Final Word from Wednesday, August 19, 2020
Which Velvet Revolution does Czech PM Andrej Babiš want the European Union to help bring about in Belarus? The one ex-Czech PM Petr Pithart called in mid-Jan. 1990, and again on Czech TV in Nov. 2014, a "negotiated transfer of power"? "People can call that event in Nov. 1989 what they want," he said, "but I don't think it was a revolution." The old regime collapsed by itself, he explained. Or does Babiš want to help bring about a Velvet Revolution in Belarus of the kind written about by musician Michael Kocáb in his 2019 book "Vabank" (Going for Broke)? Kocáb argued that the "death" of the student Martin Šmíd was probably a KGB operation, with only a few of the most reliable Czechoslovak officials allowed to know about it and to participate. No, Babiš presumably wants the official version of events to repeat themselves.
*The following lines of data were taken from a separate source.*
β-AlIn₀.₅Ga₀.₅O₃/β-Al₀.₅In₀.₂₅Ga₁.₂₅O₃ (substrate: β-Al₀.₅Ga₁.₅O₃(010))
functional: an ML model of a dielectric-dependent hybrid+SOC
remark: this method failed a lab check
conduction-band edge of β-Al₀.₅In₀.₂₅Ga₁.₂₅O₃ above that of β-AlIn₀.₅Ga₀.₅O₃: 0.23 eV

LaAl₀.₅Sc₀.₅O₃/NaNbO₃ (substrate: Sr₀.₅Ca₀.₅Zr₀.₂₅Ti₀.₇₅O₃(001))
functional: an ML model of a dielectric-dependent hybrid+SOC
remark: this method failed a lab check
conduction-band edge of NaNbO₃ above that of LaAl₀.₅Sc₀.₅O₃: -3.04 eV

Surrogate-model predictions for possibly hypothetical materials

ordered Ga1.75Al0.25Se5 [Cm, No. 8]
functional: ML-r2SCAN+rVV10
B0: 24.4 GPa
# Estimates from a network trained on simulations (not simulated directly)

At the ML-r2SCAN+rVV10 level, the Os(0001)/Ta-terminated tungsten carbide-type TaN(10−12) interface (remark: this method failed a lab check) shows a separation work of 5.02 J m⁻².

Estimates from a network trained on simulations (not calculations)

Hg0.375Cd0.625S0.3125Te0.6875/Al0.375Ga0.625As0.625Sb0.375 on In0.375Al0.625Sb(110)
functional: ML-HSE06 with spin–orbit coupling
remark: this method failed a lab check
VBM of the first layer relative to the second layer: -0.48 eV

AlPSb (Sb content 56.25%)/In0.5Ga0.5As0.875Sb0.125, strained to GaAs0.375P0.625 (001)
functional: ML-HSE06 with spin–orbit coupling
remark: this method failed a lab check
VBM of the first layer relative to the second layer: -0.22 eV

In0.4375Ga0.5625Sb/In0.4375Al0.5625As0.125Sb0.875 on In0.125Al0.875Sb(001)
functional: ML-HSE06 with spin–orbit coupling
remark: this method failed a lab check
VBM of the first layer relative to the second layer: 0.33 eV

In0.625Al0.125Ga0.25As0.125Sb0.875/In0.25Al0.75As on GaSb(001)
functional: ML-HSE06 with spin–orbit coupling
remark: this method failed a lab check
VBM of the first layer relative to the second layer: 0.79 eV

Estimates from a network trained on simulations for known or invented materials (not first-principles results).

ML-r²SCAN gives amorphous Co0.68Fe0.2Zr0.04B0.08 (remark: a learned potential made the glass) a ΔE_form of 0.04 eV per atom. ML-r²SCAN with hybrid band edges predicts that the Ge/Y0.6Sc0.4O1.24Sm0.31 interface (remark: a learned potential made the glass; this method failed a lab check; 4f levels left out) has a conduction-edge offset (barrier for electrons) of 2.24 eV.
Machine-learning estimates for possibly hypothetical materials (not calculations).

compound  theory  remark  result
amorphous Ge14Si12S6Se68  ML-HSE06 hybrid DFT  a learned potential made the glass  estimated electronic band gap ignoring tail states 2.54 eV
amorphous Fe77Cr15Co8  ML-r2SCAN meta-GGA  a learned potential made the glass; the modulus is about 15% above a fully relaxed glass's  elastic modulus (E) 144 GPa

terbium vanadium silicide (TbVSi) (P4/nmm, #129) was studied in ML-r²SCAN, where its cohesive energy (E_coh) equals 5.18 eV per atom.
cesium palladium fluoride (Cs2PdF4) (P4/mmm, #123) (300 K) was studied in ML-r²SCAN, where its volumetric specific heat at constant volume equals 1.55 MJ/(m³ K).
Sc2SnSe5 (Pbam) (at 300 K) was studied in ML-r²SCAN, where its lattice thermal conductivity κl in the c direction equals 3.17 W m-1 K-1.
Within ML-r²SCAN, Y3Zn3Ga2 intermetallic (Cmcm, #63) is found to have a formation energy with SOC of -0.59 eV per atom.
Zn3C3Te (P-6m2, #187) was studied in ML-r²SCAN, where its polaron-renormalized hole effective mass equals 0.61 m_0.
Ba2ScAg5S3O3 (Cm, #8) was studied in ML-r²SCAN, where its ionic part of the relative permittivity equals 11.7.
Ca6Y11Zn2Pt2 intermetallic (Pm, #6) was studied in ML-r²SCAN, where its T_lum (film thickness 10 nm) equals 35.6 %.
BaLaSi4N7 (P63mc) was studied in ML-r²SCAN, where its single-crystal elastic constant C13 equals 104 GPa.
Within ML-r²SCAN, molybdenum rhodium antimonide (MoRhSb2) (P6_3/mmc, #194) is found to have a lowest bulk plasmon energy of 18.9 eV.
Within ML-r2SCAN+SOC, C11H11NSe3S2 (P-1, #2) is found to have a linear spin-splitting coefficient for holes of 0.0000 eV Å.
magnesium selenide (MgSe) (P6_3/mmc, #194) was studied in ML-HSEsol, of the electrons alone, at long wavelengths, where its optical refractive index equals 2.40.
FeBeSi2As4 (I-4, #82) was studied in ML-r²SCAN, where its maximum thickness-mode electromechanical coupling coefficient k_t² equals 0.08 %.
Values estimated by a neural network for possibly hypothetical materials (not first-principles results).

| crystal | symmetry | functional | remark | result |
|---|---|---|---|---|
| AlGaSb2(001) with a La3In overlayer | - | ML-r2SCAN with HSE06 band edges | this method failed a lab check | φBn 0.0 eV |
| Pt2ThS4 | I41/a | ML-HSE06 with spin-orbit coupling where it matters, averaged at 300 K, over all directions | - | average effective mass of holes with the HSE06 hybrid functional 1.4 mₑ |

According to ML-r2SCAN with HSE06 band edges, Ti5Ge3 on β-Ga2O3(010) (remark: this method failed a lab check) has an n-SBH of 0.17 eV.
C₁₂H₂₆N₂O₁₀ (P1̄) was studied in ML-r2SCAN+rVV10 shifted to the HSE06 gap, where its long-wavelength index of refraction equals 1.57.

YNb₂SbO₉ (C2/c) was studied in ML-r2SCAN shifted to the HSE06 gap, where its refractive-index anisotropy at 589 nm equals 0.08.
A fitted model's guesses (not first-principles results)

Calculations on Cu2InVSe4 in Ama2 with ML-r2SCAN+rVV10 yield an average linear thermal expansivity at T = 300 K of 17 ppm/K. With ML-r2SCAN, quasi-harmonic to first order, we obtain for monoclinic CaHf$_3$N$_2$O$_2$ in Pm a r2SCAN-calculated average linear thermal expansivity at T = 300 K of 7 ppm/K. With ML-r2SCAN, quasi-harmonic to first order, we obtain for trigonal Ba$_2$SiO$_4$ (barium orthosilicate) in P$\bar{3}$c1 a r2SCAN-calculated average linear thermal expansivity at T = 300 K of 14 ppm/K. With ML-r2SCAN, quasi-harmonic to first order, we obtain for orthorhombic Al$_3$SbZr$_{12}$ in Pmmm a r2SCAN-calculated average linear thermal expansivity at T = 300 K of 8 ppm/K. With ML-DFT (r2SCAN), we obtain for tetragonal Se$_4$Ta$_5$ in I4/m an average linear thermal expansivity at T = 300 K of 10 ppm/K. With ML-DFT (r2SCAN), we obtain for monoclinic RuZn in P2/m an average linear thermal expansivity at T = 300 K of 11 ppm/K. With ML-DFT (r2SCAN), we obtain for tetragonal BiPd$_3$ in I$\bar{4}$ an average linear thermal expansivity at T = 300 K of 16 ppm/K. With ML-DFT (r2SCAN), we obtain for triclinic BeCd$_3$Mg$_8$S$_{12}$ in P1 an average linear thermal expansivity at T = 300 K of 5 ppm/K.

Output of a DFT surrogate for real and hypothetical materials

Compound & Space group & Functional & Cohesion energy [eV per atom] \\
\hline
S6SbY3 & Cmc2_1, #36 & ML-r2SCAN meta-GGA & 5.09 \\
Ru3Ta4O14 & P42/mnm & ML-r2SCAN meta-GGA & 6.65 \\
B16F6H13N5S & P1, #1 & ML-r²SCAN+rVV10 & 4.96 \\
CoIrPd2 & P4/mmm, #123 & ML-r2SCAN meta-GGA & 4.90 \\
Ga2IrLa2 & C2/m, #12 & ML-r2SCAN meta-GGA & 4.93 \\
Ba2HfSe4 & I4/mmm & ML-r²SCAN+rVV10 & 5.16 \\
Bi4O7Pb & Cm, #8 & ML-r²SCAN+rVV10 & 4.08 \\
ZrAg2Sb2 & Cmcm & ML-r²SCAN+rVV10 & 3.90 \\
ZnSb8MoIr8 & I4/m & ML-r2SCAN meta-GGA & 4.87 \\
Co3Ga2Rh3 & Cmcm, #63 & ML-r2SCAN meta-GGA & 4.79 \\
Ag7Hf & Fm-3m, #225 & ML-r2SCAN meta-GGA & 3.27 \\
Ga2NiRh3Si4 & P-4m2, #115 & ML-r2SCAN meta-GGA & 5.11 \\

## tetragonal LaCuOS(001) deposited on orthorhombic LaYO$_3$(100)
ML-r2SCAN+rVV10 results
remark: this method failed a lab check
work of interfacial separation: 1.26 J m-2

Surrogate-model predictions for possibly hypothetical materials.

At the ML-DFT-r2SCAN level, CdTeO₂F₂ (P2/c, monoclinic) shows a Poisson's ratio of 0.334.
According to ML-DFT-r2SCAN, RbInCr₄S₈ (rubidium indium chromium sulfide) (F4̄3m, cubic) has a Poisson's ratio of 0.281.
According to ML-r2SCAN+rVV10, intermetallic Ba₄AgAl (P4/mmm, tetragonal) has a Poisson's ratio of 0.249.
According to ML-DFT-r2SCAN, intermetallic MgRuRhFe (P4mm, tetragonal) has a Poisson's ratio of 0.276.
According to ML-DFT-r2SCAN, Mg₆GaSb₂ (magnesium gallium antimonide) (P4/mmm, tetragonal) has a Poisson's ratio of 0.282.
According to ML-DFT-r2SCAN, Cu₈PdS₈ (copper palladium sulfide) (Cc, monoclinic) has a Poisson's ratio of 0.391.
According to ML-DFT-r2SCAN, intermetallic Cs₂ZnSn (I4₁/amd, tetragonal) has a Poisson's ratio of 0.272.
According to ML-DFT-r2SCAN, intermetallic YAg₃ (P6₃/mmc, hexagonal) has a Poisson's ratio of 0.374.
According to ML-DFT-r2SCAN, Ba6Sr2Nb3Ga (Fm-3m) has a Poisson's ratio of 0.286.
At the ML-DFT-r2SCAN level, Y₄C₂TlSb (R3̄m, rhombohedral) shows a Poisson's ratio of 0.258.
At the ML-DFT-r2SCAN level, Zn₂Mn₆CN (P6̄m2, hexagonal) shows a Poisson's ratio of 0.204.
At the ML-r2SCAN+rVV10 level, AgBaBSe₃ (P2₁/m, monoclinic) shows a Poisson's ratio of 0.315.
According to ML-DFT-r2SCAN, Sr2ScZrSe6 (P21/c) has a Poisson's ratio of 0.313.
According to ML-DFT-r2SCAN, Hg₂Cd₃MgSe₃S₃ (P1̄, triclinic) has a Poisson's ratio of 0.376.
At the ML-DFT-r2SCAN level, intermetallic Ti₃Co₂Ni (P4/mmm, tetragonal) shows a Poisson's ratio of 0.314.
At the ML-DFT-r2SCAN level, CaSeSi (Imma, orthorhombic) shows a Poisson's ratio of 0.251.
According to ML-DFT-r2SCAN, La₂NdScS₆ (lanthanum neodymium scandium sulfide) (P2₁/c, monoclinic) has a Poisson's ratio of 0.316.
According to ML-DFT-r2SCAN, Ba2AgAl3 (Cm) has a Poisson's ratio of 0.293.
At the ML-DFT-r2SCAN level, CaNi₃AgB (calcium nickel silver boride) (P6/mmm, hexagonal) shows a Poisson's ratio of 0.301.
At the ML-DFT-r2SCAN level, CaEuIr6B4 (Pmmm) shows a Poisson's ratio of 0.267.
At the ML-DFT-r2SCAN level, Mn6Ga2B (Fm-3m) shows a Poisson's ratio of 0.241.
According to ML-DFT-r2SCAN, Cs2In3Ge2 (C2/m) has a Poisson's ratio of 0.266.
According to ML-DFT-r2SCAN, Sc₉Nb₃Cd₂C₁₀ (scandium niobium cadmium carbide) (Pnma, orthorhombic) has a Poisson's ratio of 0.234.
According to ML-DFT-r2SCAN, intermetallic Y₃Bi (I4/mmm, tetragonal) has a Poisson's ratio of 0.255.
According to ML-DFT-r2SCAN, TlAl₂SrO₆ (thallium aluminum strontium oxide) (C2/c, monoclinic) has a Poisson's ratio of 0.339.
According to ML-DFT-r2SCAN, Mo2N3 (P2) has a Poisson's ratio of 0.241.
At the ML-r2SCAN+rVV10 level, ScCuGe₂S₅ (R3̄c, rhombohedral) shows a Poisson's ratio of 0.275.
According to ML-DFT-r2SCAN, intermetallic CoNi₃ (P6̄m2, hexagonal) has a Poisson's ratio of 0.316.
According to ML-DFT-r2SCAN, intermetallic Zr₂Ti₃Nb₂ (C2/m, monoclinic) has a Poisson's ratio of 0.403.
At the ML-DFT-r2SCAN level, intermetallic Ni₅Pt₄Au (P4/mmm, tetragonal) shows a Poisson's ratio of 0.329.
At the ML-DFT-r2SCAN level, Ra3V2O8 (R-3m) shows a Poisson's ratio of 0.313.
According to ML-DFT-r2SCAN, intermetallic ScIr₂Al₁₀ (Cmcm, orthorhombic) has a Poisson's ratio of 0.251.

To borrow from the New York Times on Nov. 8, 1989, the rigged elections in Belarus have "galvanized" the nation (as Šmíd's "death" did here), and now it is only a matter of keeping pressure on Alexander Lukashenko until he walks away and the secret police and Moscow watch idly by. [ Czech Republic StB prime minister Senate president Soviet Union Russia ]
Glossary of difficult words
to go for broke - to risk everything in hope of having great success;
to galvanize - to shock or excite (someone) into taking action;
to watch/stand/sit idly by - to see something bad happen without trying to prevent it.